MR. CROMARTIE: Thank you. Now Christopher.

MR. HITCHENS: I think I do know how David feels about the bishops, and I actually feel this way about a number of religious leaders. Society considers that on ethical matters it’s important to consult some rabbi or priest or minister, because it will be more their job to know what to say about such things. I just don’t share that assumption. I remember after September 11 Billy Graham at the National Cathedral saying that the victims are all in heaven and wouldn’t come back if they could, which meant they must all have died in the state of grace, which is not the New York I know.

“Where is the knowledge we lost in information?” asks T. S. Eliot in “The Rock.” I’ve been brooding on Wendy Kaminer’s point, but the fact is that many of the people who are most opposed to Iraq are the best informed. So it’s not that I think that if more people knew more about it, they’d agree with me. One learns through discussion as well. It’s not just a matter of becoming informed, it’s a matter of becoming educated. I must say that I’m impressed by the number of places where I’ve had the chance to discuss these matters. I don’t remember the use of force ever being discussed this long at this level of information and intensity, and I’m rather proud to have taken a small part in it.

To Peter’s point about whether, if you’re not willing to do this possibly horrible thing, it is morally right to threaten to do it: I would say that yes, it probably is. You’re undoubtedly right that this unilateral threat to resort to force is what created the multilateral resolution to do something about disarming Iraq. But a threat to use nuclear weapons is a different case. It would always be wrong to use nuclear weapons, because to use them wouldn’t just be genocide — it would be ethnicide. If it’s wrong to do that, it’s probably wrong to get ready to do it, to possess the weapons themselves. I think they should not be possessed. I’m a nuclear absolutist though by no means a pacifist.
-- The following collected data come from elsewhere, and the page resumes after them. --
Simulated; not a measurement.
{"formula": "Zr2PdGe2", "space_group": "C2/m", "property": "orbital make-up of the electronic states", "method": {"name": "r²SCAN, with Löwdin's projections of the states", "program": "our DFT code", "known_error": "In our tests on 61 crystals, our DFT code and VASP agreed within 0.05 eV on a centre and 1 point on a share nine times in ten, but another choice of orbitals often changes a share by 10 to 60% of itself, and typically moves a centre by 0.1 eV, or by 0.3 for an early metal's d and 0.7 for a metal's p."}, "notes": ["Our DFT code projects the states on free atoms' orbitals, made orthogonal by Löwdin's method, and our own script averages over energy, so counts and shares are approximate.", "A shell's centre is the mean energy of the middle 80% of its filled states, over all its element's atoms, and its marks are the means around their 10% and 90% points. Its count includes its share of the bonds, so a formally empty shell has one too.", "Energies are from the Fermi level, and states are counted down to −12 eV, or −17 for Zr 4d, Ge 4s and Ge 4p. A shell may have gaps between its marks, so its centre is a mean and needn't be a level. Weight in a distant band can pull a mark far out, and the centre too.", "Densities of states are of both spins, and are converged to about 5%, except beside narrow peaks and in dips. Those at the Fermi level are averaged over about 0.1 eV, so beside a steep edge they take in its tail.", "The rest of the states lies in shells that aren't named, such as most elements' outer s, or in no orbital, as between the atoms. Most metals' empty p shells aren't projected on, so their neighbours' counts and shares take in part of that weight."], "structure": {"cell": {"a": 10.39, "b": 4.029, "c": 9.698, "beta": 117.69}, "sites": [["Zr", "4i", 0.0077, 0, 0.1813], ["Zr", "4i", 0.1896, 0, 0.6015], ["Pd", "4i", 0.2856, 0, 0.1437], ["Ge", "4i", 0.3655, 0, 0.9292], ["Ge", "4i", 0.4696, 0, 0.6131]], "relaxed_in": "r²SCAN", "starting_structure": "a calculated one from the Alexandria database"}, "values": {"filled_shells": {"Zr 4d": {"electrons_per_atom": 3.1, "centre_eV": -2.21, "lower_mark_eV": -6.3, "upper_mark_eV": -0.4}, "Pd 4d": {"electrons_per_atom": 9.2, "centre_eV": -4.05, "lower_mark_eV": -5.5, "upper_mark_eV": -2.1}, "Ge 4s": {"electrons_per_atom": 1.3, "centre_eV": -9.5, "lower_mark_eV": -11.2, "upper_mark_eV": -5.1}, "Ge 4p": {"electrons_per_atom": 3.0, "centre_eV": -3.57, "lower_mark_eV": -6.5, "upper_mark_eV": -1.3}}, "states_at_the_fermi_level_per_eV_per_atom": 0.48, "mean_states_per_eV_per_atom_in_ranges_from_the_fermi_level": {"−1.5 to 0 eV": 0.54, "−0.3 to 0 eV": 0.4, "0 to 0.3 eV": 0.49, "0 to 1.5 eV": 0.45}, "shares_at_the_fermi_level_percent": {"Zr 4d": 73, "Ge 4p": 12, "Pd 4d": 9, "Ge 4s": 1, "the rest": 5}, "states_at_the_fermi_level_per_eV_per_atom_of_its_element": {"Zr 4d": 0.88, "Pd 4d": 0.22, "Ge 4s": 0.008, "Ge 4p": 0.15}}, "ground_state": {"method": "r²SCAN", "program": "our DFT code", "energy_above_hull_meV_per_atom": 59, "magnetic_order": "none"}, "notes_on_the_results": {"notes": ["Within 1.5 eV of the Fermi level the density of states, per eV and atom and averaged over about 0.1 eV, is highest (0.78) at −0.85 eV. Within 1.5 eV of the Fermi level it is lowest (0.25) at +0.85 eV."]}, "run_times": {"this_property": ["Our DFT code, r²SCAN single point with density of states (10 atoms, 10×10×10 k-mesh, 18×18×18 k-mesh for the density of states): 2.4 min on 16 vCPUs (AMD EPYC)."]}}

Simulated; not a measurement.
{"formula": "PbTi(PO4)2", "space_group": "C2/c", "property": "effective masses", "method": {"name": "r²SCAN without spin–orbit coupling or phonons, as the bare bands' conductivity masses, averaged over each edge's carriers at 300 K", "program": "The DFT code and BoltzTraP2 26.3.1"}, "notes": ["A carrier's mass is the harmonic mean over directions.", "The distance to the next band is the least at one k-point, among the states within 0.1 eV of the edge.", "Spin–orbit coupling on its heavy atoms can change the masses markedly.", "Values are capped at 50 mₑ. A heavier mass is only rough, and the interpolation's noise can make it far too light.", "Coordinates of k are in the reciprocal axes of the conventional cell.", "The remaining notes are on the crystal's structure and ground state.", "In a wide-gap oxide of Ti, V, Nb, Ta, Mo or W, the gap in r²SCAN is typically 0 to 15% below the measured edge of absorption, by our tests."], "caution": "Some of these results are doubtful; see the notes after them.", "values": {"electron_mass_mₑ": 4.2, "electron_masses_by_direction_mₑ": {"along b": 1.8, "at 5° from the normal to the bc plane": 7.4, "at 5° from c": "over 50"}, "electron_density_of_states_mass_mₑ": 7.9, "effective_density_of_conduction_states_at_300_K_per_cm3": 5.6e+20, "conduction_bottom_at": "Γ", "distance_to_the_next_conduction_band_eV": 0.0, "hole_mass_mₑ": 3.7, "hole_masses_by_direction_mₑ": {"at 10° from the normal to the ab plane": 2.3, "along b": 4.3, "at 10° from a": 7.1}, "hole_density_of_states_mass_mₑ": 4.9, "effective_density_of_valence_states_at_300_K_per_cm3": 2.7e+20, "valence_top_at": "zone-boundary point k = (1, 0, 0)", "distance_to_the_next_valence_band_eV": 0.05}, "structure": {"cell": {"a": 16.72, "b": 5.18, "c": 8.249, "beta": 116.22}, "sites": [["Pb", "4e", 0, 0.662, 0.25], ["Ti", "4c", 0.25, 0.25, 0], ["P", "8f", 0.1441, 0.2374, 0.2585], ["O", "8f", 0.0505, 0.2923, 0.1137], ["O", "8f", 0.1478, 0.0247, 0.8511], ["O", "8f", 0.169, 0.4551, 0.4025], ["O", "8f", 0.2142, 0.2313, 0.1865]], "relaxed_in": "r²SCAN", "starting_structure": "a calculated one from the Materials Project"}, "ground_state": {"method": "r²SCAN", "program": "dft", "energy_above_hull_meV_per_atom": 0, "magnetic_order": "none"}, "notes_on_the_results": {"notes": ["The conduction band comes within 0.02 eV of its bottom at the zone-boundary point k = (1, 0, 0) too.", "Electrons, whose edge lies at Γ: 1.75 mₑ along b, 7.37 at 5° from the normal to the bc plane and 81 at 5° from c, with a harmonic mean of 4.18. Their band comes within 0.02 eV of that edge at the zone-boundary point k = (1, 0, 0), where the gap counts as direct. Their density-of-states mass, with all bands and valleys, is 7.92 mₑ. At the edge's own wavevector, the next band lies 0.06 eV higher. Among the states within 0.1 eV of the edge, that vertical distance falls to zero."], "on_the_method": {"known_error": "We have no test on bands as narrow as its electrons' and holes', whose masses depend strongly on the functional, and whose real carriers often hop as small polarons."}}, "run_times": {"this_property": ["r²SCAN single point with band energies, 5 runs (24 atoms, 36 k-points): from 9 s (bands at 58 k-points) to 27 s (bands at 320 k-points) on 16 vCPUs (AMD EPYC), summing to 95 s.", "r²SCAN single point with band energies (24 atoms, 36 k-points, bands at 1 k-point): 10 s on 4 vCPUs (AMD EPYC).", "BoltzTraP2, band interpolation and Boltzmann transport (24 atoms, 11 bands, 402 irreducible k-points): 7 s on 4 vCPUs (AMD EPYC).", "Together these used 26 vCPU-minutes."]}}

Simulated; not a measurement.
{"formula": "Cs2RbTl3Cl6", "space_group": "C2/m", "property": "Bader charges", "method": {"name": "r²SCAN+rVV10, with Bader's analysis of the density", "program": "our DFT code", "known_error": "In our tests on over 100 crystals, our DFT code's and VASP's mean charges of an element differed by 0.01 e in the median, and by about 0.3 e at most, in perchlorates, where our DFT code's match a calculation with all the electrons."}, "notes": ["A Bader charge is not an oxidation state: in a salt it's usually smaller, and in an alloy it also counts how the atoms share the space.", "Our own script averages the atoms' charges, and gives any maximum of the density on a bond between two like atoms of a non-metal or metalloid to those atoms.", "The values leave out spin–orbit coupling.", "The remaining notes are on the crystal's structure and ground state.", "Without spin–orbit coupling, the gap in r²SCAN+rVV10 of a halide of Tl or Pb is typically about 10% too narrow.", "With spin–orbit coupling a gap in r²SCAN+rVV10 is usually too narrow, so it needn't be nearer the real one than the gap without."], "structure": {"cell": {"a": 20.076, "b": 4.673, "c": 9.251, "beta": 101.2}, "sites": [["Cs", "4i", 0.3326, 0, 0.684], ["Rb", "2a", 0, 0, 0], ["Tl", "2c", 0, 0, 0.5], ["Tl", "4i", 0.334, 0, 0.1791], ["Cl", "4i", 0.1602, 0, 0.5783], ["Cl", "4i", 0.1641, 0, 0.0483], ["Cl", "4i", 0.4931, 0, 0.2486]], "relaxed_in": "r²SCAN+rVV10", "starting_structure": "a calculated one from the Alexandria database"}, "values": {"mean_charges_e": {"Cs": 0.85, "Rb": 0.85, "Tl": 0.73, "Cl": -0.79}, "mean_basin_volumes_Å3": {"Cs": 38.5, "Rb": 28.9, "Tl": 33.5, "Cl": 35.9}}, "ground_state": {"method": "r²SCAN+rVV10", "program": "our DFT code", "energy_above_hull_meV_per_atom": 42, "magnetic_order": "none"}, "run_times": {"this_property": ["Our DFT code, r²SCAN+rVV10 single point with Bader charges (12 atoms, 96 k-points): 15 s on 16 vCPUs (Intel Xeon)."]}}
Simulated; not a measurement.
{"formula": "RuCuZn2", "space_group": "Fm-3m", "property": "optical response and colour of a metal", "method": {"name": "r²SCAN", "program": "dft", "known_error": "In our tests on 21 metals, its reflectance near 633 nm missed the measured one by 4 percentage points in the median, but by 19 to 28 in copper, TiN and AuAl₂, and in an earlier test by 38 in VN."}, "notes": ["The spectrum is that of independent particles, without local fields or spin–orbit coupling. The free electrons' damping isn't calculated, but taken as 0.1 eV. The transitions between bands are smeared by 0.1 eV, and their lifetimes, which would smooth peaks and dips, are left out.", "A reflectance is a flat surface's at normal incidence, and the colour is that of its mirror reflection in daylight. They and ε are means over polarisations. The film is free-standing and has that mean ε, and the sunlight is AM1.5G. The sphere is far smaller than the wavelength, and a value for a range is a mean over photon energy.", "r²SCAN puts the filled d bands of Cu too high, so any transitions from them begin too low, in a true metal by some tenths of an eV.", "The lowest plasmon is taken as the first energy at which ε₁ rises through zero with an ε₂ under 2, or under 5 if that zero is sharp. The strongest peak of energy loss can lie far higher. Over 8 eV ε₁ often grazes zero, so the plasmon can be many eV wide, and another zero could have counted. Its energy hasn't been tested against measurement."], "structure": {"cell": {"a": 5.904}, "sites": [["Ru", "4a", 0, 0, 0], ["Cu", "4b", 0.5, 0.5, 0.5], ["Zn", "8c", 0.25, 0.25, 0.25]], "relaxed_in": "r²SCAN", "starting_structure": "a calculated one from the Alexandria database"}, "values": {"unscreened_plasma_energy_of_free_electrons_eV": 5.09, "lowest_plasmon_eV": 13.88, "interband_onset_eV": null, "reflectance_percent": {"450 nm": 48, "550 nm": 48, "633 nm": 53, "650 nm": 55}, "permittivity_at_633_nm": {"ε1": -3.0, "ε2": 15}, "interband_ε2": {"0.5 eV": 33, "0.75 eV": 44, "1 eV": 35, "1.25 eV": 23, "1.5 eV": 17, "2 eV": 14, "3 eV": 10, "5 eV": 7.2}, "plasmonic_quality_−ε1/ε2_at_633_nm": 0.2, "colour_CIELAB": {"L*": 75, "a*": 3, "b*": 2, "C*": 3}, "sunlight_absorbed_by_an_opaque_piece_percent": 42, "daylight_through_a_10_nm_film_percent": 32, "absorption_of_a_small_sphere_in_water_um2_per_um3": {"400 to 700 nm": 20, "700 to 1350 nm": 6.3}, "mean_interband_ε2_from_800_to_2500_nm": 31}, "ground_state": {"method": "r²SCAN", "program": "dft", "energy_above_hull_meV_per_atom": 85, "magnetic_order": "none"}, "notes_on_the_results": {"notes": ["The mean ε₁ first rises through zero at 2.53 eV, but with an ε₂ of 13 that is too damped to count as a plasmon. The lowest zero that is sharp, or has little loss, is the plasmon at 13.88 eV.", "Up to 8 eV, the mean ε₂ of the transitions between bands has local peaks of 44 at 0.8 eV, 11 at 5.4 eV and 12 at 7.1 eV. It is already over 1 at 0.3 eV, the lowest energy that is looked at, so no onset is given. A clear window, in which it stays under 1 just above the plasmon, is looked for only where the plasmon lies under 5 eV.", "Between 0.5 and 5 eV, a small sphere of it in water absorbs with its most prominent peak at 4.38 eV, where its cross-section for each volume is 47 μm² per μm³ and ε is 1.3 + 6.5i. The sphere's plasmon needs ε₁ near −3.5 and a small ε₂.", "The remaining notes are on the crystal's structure and ground state.", "The crystal lies 85 meV per atom above another structure of this formula, one from Alexandria in space group P4/mmm."]}, "run_times": {"this_property": ["r²SCAN single point with independent-particle optics (4 atoms, 11×11×11 k-mesh, 54 bands, k·p interpolation between the k-points): 36 s on 4 vCPUs (Intel Xeon)."]}}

As for the strategic and regime-change alternatives: I think they’re not as distinct as you see them. In the case of Bosnia, there wasn’t a strategic interest, exactly, but there was a general interest in preventing the idea of ethnic cleansing from taking hold in Europe. That would have been bad for everybody. It would certainly have spread into the new countries of Eastern Europe, where there was quite a lot of ethnic tension already. For that to become a possible model would be extremely destabilizing, and that was understood quite clearly from the beginning. And then in the case of Kosovo, the mass expulsion of the population into Albania and Macedonia would really have destabilized and endangered those two neighboring societies, as well as being, of course, a hideous crime in itself. It was actually at that moment, I think, that a regime change would become imperative. Milosevic had totally outlived his usefulness. After Bosnia, he was invited to Dayton to proffer peace. After Kosovo, they threw him out. “You are clearly a force of destabilization and aggression and crime in the area,” they told him, “so you’ve got to go.” The convergence between the moral case and the strategic self-interest was actually pretty good. I just wish it had been arrived at a bit sooner, a bit more decisively. As for multilateralism: I’m fed up with it! I never want to hear the word again. I would go to Britain for a conference and someone would say, “Well, if the Americans could get an international coalition, we’d support them.” Meanwhile they’re voting against what they want to do because they don’t have enough supporters. That seemed to be the attitude of about five countries and innumerable American anti-war protestors — “We’d be in favor of this war if more people were in favor of it.”

There. I think I said at the beginning that the discussion of just war theory is freighted with the permanent danger of either casuistry or tautology. There you have it, perfectly done, and I feel I’m unilaterally entitled to point it out!